Detroit Red Wings coach Jeff Blashill could see it on video. Here was this rookie center for the Vancouver Canucks, 6-foot-2, 176 pounds, pulling rabbits out of hats at both ends of the ice with hands, edges and hockey sense.
Pettersson would steal the puck before opponents knew he was there. He'd win battles and play keep-away in tight areas; draw opponents to him and find open teammates; and create space for himself not with pure speed but with deception, changing his pace, making moves.
It reminded Blashill of someone he once coached: the Magic Man, Pavel Datsyuk.
Video: VAN@DET: Pettersson beats Howard over the glove
Never before had Blashill compared a player to Datsyuk, let alone one whose NHL career had barely begun. But before the Red Wings played the Canucks at Little Caesars Arena on Tuesday, Blashill warned his players Pettersson was a "skinnier version of Pavel right now."
"You can't sit still for a second," Blashill said. "You never know where that puck's going."
The puck went off the inside of the right post and into the net 13:39 into the first period Tuesday after Pettersson took a slap shot on the rush from the top of the left circle. He became the fifth player after the NHL's inaugural season in 1917-18 to score 10 goals in his first 10 games. But that wasn't the only trick he pulled.
Late in the first, he had the puck on the rush and the presence of mind to look at the overhead clock to see how many seconds he had to shoot. In the second, he went end to end and slipped the puck through three defenders to set up a chance. In overtime, he came within inches of the winner, hitting the crossbar.
The puck slipped off his stick in the shootout, and Vancouver lost 3-2. But he leads NHL rookies in scoring with 16 points, seven more than anyone else, even though he missed six games with a concussion.

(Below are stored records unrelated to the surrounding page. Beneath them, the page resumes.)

Compound & Symmetry & Case & expt. & Method & Remark & Result \\
\hline
calcium magnesium antimonide (CaMg₂Sb₂) & P3̄m1 & - & volume 28.51 Å³/atom (diffraction) & GGA-PBEsol & - & volume 27.7 Å³ per atom \\
LaRuSi3 & I4mm & - & - & RPBE & - & volume 18.6 Å³ per atom \\
Co₅Mo₃ intermetallic & R32 & - & - & LDA & - & volume 11.8 Å³ per atom \\
cadmium copper oxide (CdCuO₂) & R3m & uniaxially strained by +0.5% along [0001] & - & MACE-MPA-0 (machine-learned potential) & - & elastic strain energy 0.137 meV/atom; σ_uniaxial (tensile > 0) 0.619 GPa \\
dhcp palladium & - & - & Pd (fcc, Fm-3m): bulk modulus 193 GPa (298 K, from elastic constants) & WC & - & bulk modulus B_0 210 GPa \\
half-Heusler IrMnSb & - & uniaxially strained by -1.2% along [001] & - & MACE-MPA-0 (machine-learned potential) & - & volume 19.0 Å³ per atom \\
titanium palladium nickel silicide (Ti₂PdNiSi₄) & Pm & - & - & revPBE & doubtful: it includes the strain energy of another functional's geometry & formation energy -0.39 eV atom⁻¹ \\
platinum cobalt silicide (PtCoSi) & P3m1 & - & - & vdW-DF2 & - & net magnetic moment μ 0.16 μB/atom \\
hafnium zirconium selenide (HfZr₂Se₆) & - & sheet & - & HSE06 & - & theoretical band-gap energy 1.10 eV \\
SnGeSi₂O₈ & Imm2 & (100) biaxial strain, ε = +1.2% & - & GGA-PBEsol & - & elastic strain energy 4.916 meV/atom; average in-plane stress (tensile positive) 7.180 GPa \\
HfSnTe₂Se₂ & C2 & [100] axis strained by +1.5%, remaining dimensions unchanged & - & GLLB-SC & - & theoretical min. direct gap 1.143 eV \\
potassium lithium tin nitride (KLiSnN₂) & P4̄m2 & - & - & WC & - & theoretical min. direct gap 0.626 eV \\
InGaSeTe & Fmmm & - & - & r²SCAN & doubtful: it includes the strain energy of another functional's geometry & formation energy -0.45 eV atom⁻¹ \\
potassium copper arsenide (K₃Cu₃As₂) & R3̄m & (0001) biaxial strain, ε = +3% & - & r²SCAN & - & out-of-plane strain normal to (0001) -2.199 % \\
tantalum germanide (Ta₃Ge) & Pm3̄m & - & - & r²SCAN & - & electronic density of states near the Fermi level (within about 0.2 eV) 0.842 states/eV per atom \\
RuIrCuAl & P4mm & - & - & GGA-PBEsol & - & electronic density of states near the Fermi level (within about 0.2 eV) 0.863 states/eV per atom; Fermi-surface average of v_F 2.736 10⁵ m/s; intraband plasma frequency ω_p (isotropic average) 4.274 eV; in-plane Drude plasma frequency 4.748 eV; unscreened plasma frequency along c 3.117 eV; orientationally averaged ρλ figure of merit 9.654 10⁻¹⁶ Ω m² \\
hafnium oxide & P4₂/nmc & uniaxially strained by +1.6% along [100] & unstrained HfO2 (P21/c): volume 11.53 Å³/atom (diffraction) & LDA & - & volume 10.6 Å³ per atom \\
rock-salt niobium nitride & - & - & volume 10.52 Å³/atom (diffraction) & AM05 & - & volume 10.7 Å³ per atom \\
Cs2AgCrCl6 & P-3m1 & +2% uniaxial strain along [11-20], other dimensions held & - & LDA & - & net magnetic moment μ 0.30 μB/atom \\
aluminum phosphide & - & sheet & - & r²SCAN & - & VBM depth below vacuum 5.55 eV \\
Pt₃Se₄S₂ & R3 & (0001) biaxial strain, ε = -2% & - & rev-vdW-DF2 & - & theoretical band-gap energy 0.00 eV \\
indium gallium oxide (InGa₃O₆) & R3 & [0001] axis strained by -2.25%, remaining dimensions unchanged & - & GGA-PBEsol & - & orientationally averaged effective hole mass (harmonic average) 1.583 m₀; elastic strain energy 5.251 meV/atom; σ_uniaxial (tensile > 0) -6.733 GPa \\
indium fluoride & Pm3̄m & (110) biaxial strain, ε = -3% & - & LDA & doubtful & orientationally averaged effective hole mass (harmonic average) 2.033 m₀ \\
FeSi-type RuGe & - & (111) biaxial strain, ε = +2% & - & SevenNet-0 (machine-learned potential) & - & elastic strain energy 6.403 meV/atom; average in-plane stress (tensile positive) 3.675 GPa \\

He has generated hope and excitement for the future of the Canucks mere months after the retirements of Daniel and Henrik Sedin.
"He's played 10 games in the League, and he's already one of our best players and huge for our organization," Canucks center Bo Horvat said.
Keep this in mind: Datsyuk joined the Red Wings at 23 in 2001-02; Pettersson turns 20 on Monday. Datsyuk was a sixth-round pick (No. 171) in the 1998 NHL Draft and played a supporting role on a Stanley Cup team as a rookie. Pettersson was the No. 5 pick in the 2017 NHL Draft and plays a leading role on a rebuilding team.
In his first 10 NHL games, Datsyuk had one assist. In his first season, he had 11 goals in 70 games. No one knew then that by the time he would go home to Russia in 2016, he would be one of the great two-way centers in the game.
That doesn't mean Pettersson will be better than Datsyuk was, necessarily. It means that he's ahead of where Datsyuk was at this age and dealing with higher expectations, and that comparisons go only so far.
Video: Taking a look at Petterson's early impact on Canucks
Horvat called him one of a kind. Pettersson said he didn't pattern himself after anyone, even though his first idol was Peter Forsberg and he liked watching Datsyuk and Nicklas Backstrom growing up.
"Right now," Pettersson said, "I just want to be my own player."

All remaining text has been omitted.